On other platforms, see also an Azure example here on Revolution Analytics.

Remote R cluster

This workflow takes advantage of the future integration to run your local R-functions within a cluster of GCE machines.
You can do this to throw up expensive computations by spinning up a cluster and tearing it down again once you are done.

In summary, this workflow:

  1. Creates a GCE cluster
  2. Lets you perform computations
  3. Stops the VMs

Create the cluster

The example below uses a default r-base template, but you can also create a dynamic_template pulled from the Container Registry if required.
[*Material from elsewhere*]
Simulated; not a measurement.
{"formula": "Fr2CuCr4O14·2H2O", "space_group": "P-1", "property": "magnetic ground state among collinear orders", "method": {"name": "r²SCAN+U (U = 3 eV on Cu and 1 eV on Cr)", "program": "dft", "known_error": "It can choose the wrong order, or give one to a crystal that really has none, and on three antiferromagnets of divalent Cu in our tests, r²SCAN with a U made the strongest coupling 1.3 to 1.9 times the measured one."}, "notes": ["The moments are spins alone, and a site's is that within a sphere whose radius is about 0.4 of its atom's shortest bond.", "A label such as O1 counts that element's sites, in the structure's order.", "The values with spin–orbit coupling rest on a further run, with no atom moved and the spins started along c. All the others leave it out.", "Nearly all the compounds of Fr from which the hull is built are copies of like elements' compounds, so a missing competing phase is likelier than usual.", "In our tests on ten oxides and oxychlorides of divalent Cu, the gap in r²SCAN with a U missed measured ones by 0.4 eV on average, and was from 1.0 too narrow to 0.4 too wide."], "caution": "Some of these results are doubtful; see the notes after them.", "structure": {"cell": {"a": 7.614, "b": 7.798, "c": 7.916, "alpha": 93.35, "beta": 117.85, "gamma": 97.71}, "sites": [["Fr", "2i", 0.2745, 0.6724, 0.7527], ["Cu", "1a", 0, 0, 0], ["Cr", "2i", 0.2524, 0.1598, 0.4743], ["Cr", "2i", 0.2939, 0.6439, 0.2483], ["O", "2i", 0.0935, 0.1471, 0.2424], ["O", "2i", 0.117, 0.5746, 0.2952], ["O", "2i", 0.1559, 0.2385, 0.598], ["O", "2i", 0.1835, 0.1623, 0.9466], ["O", "2i", 0.248, 0.8103, 0.1343], ["O", "2i", 0.3001, 0.9738, 0.5297], ["O", "2i", 0.3218, 0.4921, 0.1182], ["O", "2i", 0.4783, 0.2985, 0.5289], ["H", "2i", 0.215, 0.2823, 0.0137], ["H", "2i", 0.1441, 0.1755, 0.8118]], "relaxed_in": "r²SCAN+U (U = 3 eV on Cu and 1 eV on Cr)", "starting_structure": "a guess, made by putting other elements into another crystal's structure, with its cell estimated from like compounds, by learned potentials and a fit to DFT's volumes"}, "values": {"magnetic_order": "ferromagnetic", "kind_of_order_is_decided_in_this_method": false, "net_moment_μB_per_formula_unit": 1.0, "magnetisation_T": 0.029, "site_moments_μB": {"Cu": 0.75, "O1": 0.04}, "with_spin_orbit": {"sizes_of_spin_moments_μB": {"Cu": 0.75}, "net_spin_moment_μB_per_formula_unit": 1.0}, "without_it_on_the_same_k_points": {"sizes_of_spin_moments_μB": {"Cu": 0.75}, "net_spin_moment_μB_per_formula_unit": 1.0}, "list_of_orders": [{"order": "spins opposed in all of the Cu–Cu pairs at 7.61 Å, all at 7.80 Å and none at 7.92 Å", "energy_meV_per_magnetic_atom": -0.1}, {"order": "spins opposed in none of the Cu–Cu pairs at 7.61 Å, all at 7.80 Å and none at 7.92 Å", "energy_meV_per_magnetic_atom": -0.1}, {"order": "spins opposed in all of the Cu–Cu pairs at 7.61 Å, all at 7.80 Å and all at 7.92 Å", "energy_meV_per_magnetic_atom": -0.1}, {"order": "spins opposed in all of the Cu–Cu pairs at 7.61 Å, none at 7.80 Å and none at 7.92 Å", "energy_meV_per_magnetic_atom": 0.0}, {"order": "parallel spins", "energy_meV_per_magnetic_atom": 0}]}, "ground_state": {"method": "r²SCAN+U", "program": "dft", "energy_above_hull_meV_per_atom": 0}, "notes_on_the_results": {"notes": ["By their coarse meshes of k-points, the list's energies can be several meV off.", "The crystal's relaxation moved far from the starting structure.", "The magnetic order is undecided, since the lowest states are too close to rank with confidence. One of them has opposed spins and no net moment, and the values are for another. The spins lie 7.6 Å or more apart and hardly couple, so they would be paramagnetic at all but the lowest temperatures.", "This is the lowest state found from nine collinear starts. The list's distances and energies, per Cu, are from rougher runs with fewer k-points, on the structure relaxed from parallel spins. With the full k-points, and relaxed only where that promised a gain, the best other state lies within 0.1 meV per Cu of it. The list leaves out further states, from 0.0 up.", "The electrons with a U may settle in several states, and this is the lowest that a search found in this cell."]}}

Instead of the more generic gce_vm() that is used for more interactive use, we create the instances directly using gce_vm_template() so it doesn’t wait for the job to complete before starting the next (not useful if you have a lot of VMs). You can then use gce_get_zone_op() to get the job status, and use gce_wait() to return when they are done.

library(future)
library(googleComputeEngineR)

## names for your cluster
vm_names <- c("vm1","vm2","vm3")

## create the cluster using default template for r-base
## creates jobs that are creating VMs in background
jobs <- lapply(vm_names, function(x) {
    gce_vm_template(template = "r-base",
                    predefined_type = "n1-highmem-2",
                    name = x,
                    dynamic_image = my_docker),
                    wait = FALSE
                    })
jobs
# [[1]]
# ==Operation insert :  PENDING
# Started:  2016-11-16 06:52:58
# [[2]]
# ==Operation insert :  PENDING
# Started:  2016-11-16 06:53:04
# [[3]]
# ==Operation insert :  PENDING
# Started:  2016-11-16 06:53:09

## check status of jobs
lapply(jobs, gce_get_zone_op)
# [[1]]
# ==Operation insert :  DONE
# Started:  2016-11-16 06:52:58
# Ended: 2016-11-16 06:53:14 
# Operation complete in 16 secs 

# [[2]]
# ==Operation insert :  DONE
# Started:  2016-11-16 06:53:04
# Ended: 2016-11-16 06:53:20 
# Operation complete in 16 secs 

# [[3]]
# ==Operation insert :  DONE
# Started:  2016-11-16 06:53:09
# Ended: 2016-11-16 06:53:30 
# Operation complete in 21 secs


## wait for all the jobs to complete and VMs are ready
vms <- lapply(vm_names, gce_wait)


## get the VM objects
vms <- lapply(vm_names, gce_vm)

It is safest to setup the SSH keys seperately for multiple instances, using gce_ssh_setup() - this is normally called for you when you first connect to a VM.

## set up SSH for the VMs
vms <- lapply(vms, gce_ssh_setup)

We now make the VM cluster as per details given in the future README

## make a future cluster
plan(cluster, workers = vms)

Using your own Docker image

The default uses rocker/r-base as its image, but if you want your own custom image then create your own Docker image, for example via this tutorial using Google Build Triggers.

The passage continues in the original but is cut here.